#### ASSIGNMENT
Use the commit email about framework roles in the allocator to answer these questions.
1. To which branch was the commit pushed?
2. Which two methods does the patch call in place of the largest part of the logic in 'updateFramework()'?
3. How many insertions and how many deletions are listed for the changed file?

#### PAGE TEXT
○ ○ ○ ○ ○ ○ ○

You are viewing a plain text version of this content. The canonical link for it is here.
Posted to commits@mesos.apache.org by bm...@apache.org on 2019/07/03 21:07:40 UTC
[mesos] 01/03: Fixed bugs in updating framework roles in the
allocator.
This is an automated email from the ASF dual-hosted git repository.
bmahler pushed a commit to branch master
in repository https://gitbox.apache.org/repos/asf/mesos.git
commit d96669d563e60563198c99604b7c5d62a28506aa
Author: Andrei Sekretenko <as...@mesosphere.io>
AuthorDate: Wed Jul 3 16:56:19 2019 -0400
Fixed bugs in updating framework roles in the allocator.
This patch replaces the largest part of the logic around
(un)suppressing framework roles in the 'updateFramework()'
method with calling 'suppressRoles()'/'unsuppressRoles()'.
This fixes bugs which are triggered by simulatneous updates of
framework's roles and its suppressed roles (see MESOS-9870), namely:
- master crashes due to changing nonexistent role metrics
- master crash due to activating removed frameworkSorter
- spurious activation of a role added in suppressed state
Review: https://reviews.apache.org/r/70995/
---
src/master/allocator/mesos/hierarchical.cpp | 89 ++++++++---------------------
1 file changed, 25 insertions(+), 64 deletions(-)

○ ○ ○ ○ ○ ○ ○

#### SOURCE MATERIAL
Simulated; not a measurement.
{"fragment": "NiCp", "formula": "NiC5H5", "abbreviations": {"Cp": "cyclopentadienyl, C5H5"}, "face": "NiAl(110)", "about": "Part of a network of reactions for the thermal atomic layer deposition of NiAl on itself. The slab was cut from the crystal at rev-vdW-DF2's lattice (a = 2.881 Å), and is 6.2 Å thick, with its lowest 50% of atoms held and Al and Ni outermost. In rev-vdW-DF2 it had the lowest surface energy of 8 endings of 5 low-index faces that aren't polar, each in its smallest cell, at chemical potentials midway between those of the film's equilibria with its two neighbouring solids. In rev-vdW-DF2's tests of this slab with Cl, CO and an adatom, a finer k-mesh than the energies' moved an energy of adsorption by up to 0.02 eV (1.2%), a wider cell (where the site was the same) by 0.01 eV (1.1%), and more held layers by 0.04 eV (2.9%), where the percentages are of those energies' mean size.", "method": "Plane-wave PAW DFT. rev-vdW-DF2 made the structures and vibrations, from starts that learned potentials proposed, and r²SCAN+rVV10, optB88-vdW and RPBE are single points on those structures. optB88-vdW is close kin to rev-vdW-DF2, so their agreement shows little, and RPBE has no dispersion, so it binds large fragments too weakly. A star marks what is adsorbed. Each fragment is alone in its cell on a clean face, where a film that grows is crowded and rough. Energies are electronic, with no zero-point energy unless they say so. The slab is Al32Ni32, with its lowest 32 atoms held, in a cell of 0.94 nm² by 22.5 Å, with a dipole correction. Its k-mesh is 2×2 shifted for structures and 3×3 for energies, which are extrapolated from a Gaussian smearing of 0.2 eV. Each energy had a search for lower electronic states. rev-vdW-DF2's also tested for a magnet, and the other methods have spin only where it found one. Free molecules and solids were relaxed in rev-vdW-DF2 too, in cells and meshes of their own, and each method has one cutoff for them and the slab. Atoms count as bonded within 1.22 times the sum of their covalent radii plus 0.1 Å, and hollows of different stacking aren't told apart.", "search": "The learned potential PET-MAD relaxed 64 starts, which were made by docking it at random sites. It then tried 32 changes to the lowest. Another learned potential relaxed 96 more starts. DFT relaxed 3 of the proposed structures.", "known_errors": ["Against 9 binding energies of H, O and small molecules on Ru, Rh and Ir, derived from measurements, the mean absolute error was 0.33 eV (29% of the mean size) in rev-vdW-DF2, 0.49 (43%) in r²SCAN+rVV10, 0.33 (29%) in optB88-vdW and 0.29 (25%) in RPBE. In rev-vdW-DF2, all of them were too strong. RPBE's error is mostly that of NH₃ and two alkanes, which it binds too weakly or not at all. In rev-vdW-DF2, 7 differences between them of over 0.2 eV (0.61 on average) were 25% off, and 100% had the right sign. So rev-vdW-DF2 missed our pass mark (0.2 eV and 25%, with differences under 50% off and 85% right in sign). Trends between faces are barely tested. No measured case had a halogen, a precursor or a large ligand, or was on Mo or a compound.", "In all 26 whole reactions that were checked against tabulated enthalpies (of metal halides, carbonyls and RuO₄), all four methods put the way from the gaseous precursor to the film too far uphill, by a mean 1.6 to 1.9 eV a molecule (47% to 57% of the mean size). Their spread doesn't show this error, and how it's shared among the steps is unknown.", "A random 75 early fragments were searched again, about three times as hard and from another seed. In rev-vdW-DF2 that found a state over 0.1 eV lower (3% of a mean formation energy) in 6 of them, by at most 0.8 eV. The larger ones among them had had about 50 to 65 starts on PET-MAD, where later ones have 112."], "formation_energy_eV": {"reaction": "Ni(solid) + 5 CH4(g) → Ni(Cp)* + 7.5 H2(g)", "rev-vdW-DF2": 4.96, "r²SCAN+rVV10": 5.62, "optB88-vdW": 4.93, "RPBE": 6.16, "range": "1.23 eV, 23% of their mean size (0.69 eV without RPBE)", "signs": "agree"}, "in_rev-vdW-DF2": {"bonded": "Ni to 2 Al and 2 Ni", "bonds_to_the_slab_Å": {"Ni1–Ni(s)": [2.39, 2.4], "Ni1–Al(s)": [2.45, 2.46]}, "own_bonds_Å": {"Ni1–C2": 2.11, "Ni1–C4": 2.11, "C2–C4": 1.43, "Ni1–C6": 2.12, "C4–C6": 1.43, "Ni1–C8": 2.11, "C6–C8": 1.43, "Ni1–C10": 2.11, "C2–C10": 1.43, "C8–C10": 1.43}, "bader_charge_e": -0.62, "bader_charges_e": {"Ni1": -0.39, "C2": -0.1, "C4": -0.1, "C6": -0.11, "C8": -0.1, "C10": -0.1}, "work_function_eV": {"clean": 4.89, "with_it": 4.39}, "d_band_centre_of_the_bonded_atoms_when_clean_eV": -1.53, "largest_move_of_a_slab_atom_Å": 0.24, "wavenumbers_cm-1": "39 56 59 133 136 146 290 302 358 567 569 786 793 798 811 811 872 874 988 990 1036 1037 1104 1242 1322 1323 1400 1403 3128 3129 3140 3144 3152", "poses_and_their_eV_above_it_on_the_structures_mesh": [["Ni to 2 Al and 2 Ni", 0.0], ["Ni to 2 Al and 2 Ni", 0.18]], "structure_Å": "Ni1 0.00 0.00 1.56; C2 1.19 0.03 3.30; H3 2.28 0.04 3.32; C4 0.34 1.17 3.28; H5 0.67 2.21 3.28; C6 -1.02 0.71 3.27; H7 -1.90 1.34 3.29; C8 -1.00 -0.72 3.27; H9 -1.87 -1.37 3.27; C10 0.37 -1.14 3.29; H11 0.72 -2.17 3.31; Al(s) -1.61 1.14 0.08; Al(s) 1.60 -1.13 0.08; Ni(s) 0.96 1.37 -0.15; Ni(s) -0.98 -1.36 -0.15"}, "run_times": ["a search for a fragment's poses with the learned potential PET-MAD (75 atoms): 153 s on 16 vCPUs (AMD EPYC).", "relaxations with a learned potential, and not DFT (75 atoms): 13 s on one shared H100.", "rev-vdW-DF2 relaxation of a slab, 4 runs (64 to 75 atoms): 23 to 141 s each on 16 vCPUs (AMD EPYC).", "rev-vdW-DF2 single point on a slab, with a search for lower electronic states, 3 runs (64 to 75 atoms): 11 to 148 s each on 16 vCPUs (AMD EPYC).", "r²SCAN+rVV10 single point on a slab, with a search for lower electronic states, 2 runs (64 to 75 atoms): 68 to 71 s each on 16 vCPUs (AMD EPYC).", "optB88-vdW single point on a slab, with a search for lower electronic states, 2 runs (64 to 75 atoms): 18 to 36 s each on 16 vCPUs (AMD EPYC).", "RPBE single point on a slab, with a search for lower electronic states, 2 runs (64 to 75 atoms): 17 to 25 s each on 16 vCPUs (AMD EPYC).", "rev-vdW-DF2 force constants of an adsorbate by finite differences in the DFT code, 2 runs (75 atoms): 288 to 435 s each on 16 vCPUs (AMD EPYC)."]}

○ ○ ○ ○ ○ ○ ○

#### TASK ANSWER
1. master
2. 'suppressRoles()' and 'unsuppressRoles()'
3. 25 insertions and 64 deletions